Overall Canopy Tax was a good place to work (for someone that meshes better with the culture than I did). I have many friends still there that are very happy, but I did find that Glass Door manipulation to be pretty distasteful.

If anyone from Glass Door is reading, please go back to your roots! You were such a valuable resource for me in the past, and an important force to help balance the power differential scales.



I think monetization is the problem here and this is why they moved towards removing negative reviews. We should invent a platform where altering past is not possible and not incentivized financially.


What’s amazing is that it’s 2019 and there are still people who trust online reviews written by people they don’t know! Show me one online review system out there that is not gamed in some way by the entities that stand to gain or lose money due to the content in the reviews.


> it’s 2019 and there are still people who trust online reviews written by people they don’t know!

I feel it's an extension of the old "innocent until proven guilty" thing. In the Western world, especially in the United States, we have this belief of trusting unless we are given a very high confidence level reason not to. It's this belief that is being taken advantage of via online review systems. We do not doubt them by default because it would be mean or rude to doubt the entity behind the review (entity meaning person or bot).

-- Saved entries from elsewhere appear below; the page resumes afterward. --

Computed values

Task: estimate the r2SCAN+rVV10 shifted to the HSE06 gap result for C10H14O5 (P-1).
Answer: direct optical absorption onset E_onset at 1 μm⁻¹ 4.53 eV, theoretical absorption onset relative to the band gap 0.00 eV, direct optical absorption onset E_onset at 10 μm⁻¹ 4.54 eV, absorption coefficient at 589 nm from direct transitions 0.00 per μm and theoretical maximum power conversion efficiency of a 0.5 μm thick solar cell from direct absorption 0.0 %

Task: estimate the r2SCAN shifted to the HSE06 gap result for Mn2Fe(CN)6 (P-31m).
Answer: direct optical absorption onset E_onset at 1 μm⁻¹ 5.06 eV, theoretical absorption onset relative to the band gap 0.17 eV, direct optical absorption onset E_onset at 10 μm⁻¹ 5.23 eV, absorption coefficient at 589 nm from direct transitions 0.00 per μm and theoretical maximum power conversion efficiency of a 0.5 μm thick solar cell from direct absorption 0.0 %

Q: What does r2SCAN shifted to the HSE06 gap give for LiGaSe2O8 (C2/m, monoclinic)?
A: The direct optical absorption onset E_onset at 1 μm⁻¹ is 5.26 eV, the theoretical absorption onset relative to the band gap is 0.62 eV, the direct optical absorption onset E_onset at 10 μm⁻¹ is 5.99 eV, the absorption coefficient at 589 nm from direct transitions is 0.00 per μm and the theoretical maximum power conversion efficiency of a 0.5 μm thick solar cell from direct absorption is 0.0 %.

Q: What does r2SCAN+U shifted to the HSE06 gap give for VLiF4 (P2_1/c, monoclinic)?
A: The direct optical absorption onset E_onset at 1 μm⁻¹ is 3.65 eV, the theoretical absorption onset relative to the band gap is 0.06 eV, the direct optical absorption onset E_onset at 10 μm⁻¹ is 6.84 eV, the absorption coefficient at 589 nm from direct transitions is 0.00 per μm and the theoretical maximum power conversion efficiency of a 0.5 μm thick solar cell from direct absorption is 0.8 %.

Q: What does r2SCAN+rVV10 shifted to the HSE06 gap give for C14H14N4O4Zn (Cc, monoclinic)?
A: The direct optical absorption onset E_onset at 1 μm⁻¹ is 4.46 eV, the theoretical absorption onset relative to the band gap is 0.12 eV, the direct optical absorption onset E_onset at 10 μm⁻¹ is 4.66 eV, the absorption coefficient at 589 nm from direct transitions is 0.00 per μm and the theoretical maximum power conversion efficiency of a 0.5 μm thick solar cell from direct absorption is 0.0 %.

Task: estimate the r2SCAN shifted to the HSE06 gap result for MgCuKS2 (P2/c, monoclinic).
Answer: direct optical absorption onset E_onset at 1 μm⁻¹ 3.87 eV, theoretical absorption onset relative to the band gap 0.22 eV, direct optical absorption onset E_onset at 10 μm⁻¹ 4.47 eV, absorption coefficient at 589 nm from direct transitions 0.00 per μm and theoretical maximum power conversion efficiency of a 0.5 μm thick solar cell from direct absorption 0.2 %

Q: What does r2SCAN shifted to the HSE06 gap give for NpKRb2O5 (Immm, orthorhombic)?
A: The direct optical absorption onset E_onset at 1 μm⁻¹ is 4.17 eV, the theoretical absorption onset relative to the band gap is 1.07 eV, the direct optical absorption onset E_onset at 10 μm⁻¹ is 4.21 eV, the absorption coefficient at 589 nm from direct transitions is 0.00 per μm and the theoretical maximum power conversion efficiency of a 0.5 μm thick solar cell from direct absorption is 0.4 %.

Q: What does r2SCAN shifted to the HSE06 gap give for LaNaSiS4 (P2_1, monoclinic)?
A: The direct optical absorption onset E_onset at 1 μm⁻¹ is 3.82 eV, the theoretical absorption onset relative to the band gap is 0.10 eV, the direct optical absorption onset E_onset at 10 μm⁻¹ is 4.29 eV, the absorption coefficient at 589 nm from direct transitions is 0.00 per μm and the theoretical maximum power conversion efficiency of a 0.5 μm thick solar cell from direct absorption is 0.2 %.

Q: What does r2SCAN+rVV10 shifted to the HSE06 gap give for C14H6BiClN2O4 (P-1)?
A: The direct optical absorption onset E_onset at 1 μm⁻¹ is 3.32 eV, the theoretical absorption onset relative to the band gap is 0.09 eV, the direct optical absorption onset E_onset at 10 μm⁻¹ is 3.61 eV, the absorption coefficient at 589 nm from direct transitions is 0.00 per μm and the theoretical maximum power conversion efficiency of a 0.5 μm thick solar cell from direct absorption is 2.0 %.

Q: What does r2SCAN+rVV10 shifted to the HSE06 gap give for C10H11BrN4 (P-1)?
A: The direct optical absorption onset E_onset at 1 μm⁻¹ is 4.41 eV, the theoretical absorption onset relative to the band gap is 0.10 eV, the direct optical absorption onset E_onset at 10 μm⁻¹ is 4.47 eV, the absorption coefficient at 589 nm from direct transitions is 0.00 per μm and the theoretical maximum power conversion efficiency of a 0.5 μm thick solar cell from direct absorption is 0.0 %.

Task: estimate the r2SCAN+rVV10 shifted to the HSE06 gap result for C10H12Cu2N10O2 (P2_1/c, monoclinic).
Answer: direct optical absorption onset E_onset at 1 μm⁻¹ 4.02 eV, theoretical absorption onset relative to the band gap 0.03 eV, direct optical absorption onset E_onset at 10 μm⁻¹ 4.02 eV, absorption coefficient at 589 nm from direct transitions 0.00 per μm and theoretical maximum power conversion efficiency of a 0.5 μm thick solar cell from direct absorption 0.0 %

Task: estimate the r2SCAN shifted to the HSE06 gap result for La3O7P (C2/m, monoclinic).
Answer: direct optical absorption onset E_onset at 1 μm⁻¹ 5.87 eV, theoretical absorption onset relative to the band gap 0.30 eV, direct optical absorption onset E_onset at 10 μm⁻¹ 6.77 eV, absorption coefficient at 589 nm from direct transitions 0.00 per μm and theoretical maximum power conversion efficiency of a 0.5 μm thick solar cell from direct absorption 0.0 %

Q: What does r2SCAN shifted to the HSE06 gap give for GdBaLiO3 (Cmcm, orthorhombic)?
A: The direct optical absorption onset E_onset at 1 μm⁻¹ is 4.78 eV, the theoretical absorption onset relative to the band gap is 0.36 eV, the direct optical absorption onset E_onset at 10 μm⁻¹ is 5.96 eV, the absorption coefficient at 589 nm from direct transitions is 0.00 per μm and the theoretical maximum power conversion efficiency of a 0.5 μm thick solar cell from direct absorption is 0.0 %.

Q: What does r2SCAN+rVV10 shifted to the HSE06 gap give for C5H3BrN2S (P21/c)?
A: The direct optical absorption onset E_onset at 1 μm⁻¹ is 4.27 eV, the theoretical absorption onset relative to the band gap is 0.04 eV, the direct optical absorption onset E_onset at 10 μm⁻¹ is 4.28 eV, the absorption coefficient at 589 nm from direct transitions is 0.00 per μm and the theoretical maximum power conversion efficiency of a 0.5 μm thick solar cell from direct absorption is 0.0 %.

Q: What does r2SCAN+rVV10 shifted to the HSE06 gap give for La5Na3Cl18 (P-6, hexagonal)?
A: The direct optical absorption onset E_onset at 1 μm⁻¹ is 5.83 eV, the theoretical absorption onset relative to the band gap is 0.09 eV, the direct optical absorption onset E_onset at 10 μm⁻¹ is 5.98 eV, the absorption coefficient at 589 nm from direct transitions is 0.00 per μm and the theoretical maximum power conversion efficiency of a 0.5 μm thick solar cell from direct absorption is 0.0 %.

Task: estimate the r2SCAN shifted to the HSE06 gap result for BiCu2O6P (Pnma, orthorhombic).
Answer: direct optical absorption onset E_onset at 1 μm⁻¹ 3.71 eV, theoretical absorption onset relative to the band gap 0.07 eV, direct optical absorption onset E_onset at 10 μm⁻¹ 4.06 eV, absorption coefficient at 589 nm from direct transitions 0.00 per μm and theoretical maximum power conversion efficiency of a 0.5 μm thick solar cell from direct absorption 0.5 %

But what happens with your "innocent until proven guilty" when you read a negative review about a company and believe it without any proof?


I think ratemyprofessors is a fairly decent online review system. Even without the scoring, just hearing peoples descriptions of how the prof teaches is quite beneficial


Im curious how you felt this was "manipulation". No one said "if you have something good to say, leave a review", which is common in retail, but moreso, it was just "go leave a review". Yes, the company is proud of its reviews, and yes, obviously there will be skoff over bad reveiws. How is any of this manipulation?


It's manipulation of the glass door rating because it alters the organic state of reviews. You're not getting a baseline of reviewers that were motivated enough by their experience to go out and leave a rating. If every company were doing this same thing, then for the candidate looking for insight it would still be reasonably easy to get a fair comparison. With some companies manipulating the results and others not, it's not a fair comparison.

To claim that it was not manipulation, it seems to me that you'd have to argue that the reviews that were created under this encouragement would have all happened anyway, without the encouragement, which I find to be a dubious claim.

I wonder, if a product manufacturer were encouraging their employees (that were themselves users of said product) to go on Amazon and review the product, would you consider that manipulation of the Amazon reviews?


Ok, I understand you now. You feel its manipulation because you now have "noise" from people who wanted to stay silent. Thats fair, but, I mean, this happens everywhere. Restaurants, mechanics, dentist offices, apps, retailers, all ask for reveiws. Some even enter you into a "sweepstakes" of sorts for one. What your saying is the review system as a whole is inheritely flawed. An example of goodharts law, sure, but not sure any of this is glassdoors fault. It also becomes "normal" as more companies do it. At a certain point, that might be manipulation, but at least they aren't manipulating what is said in the reviews.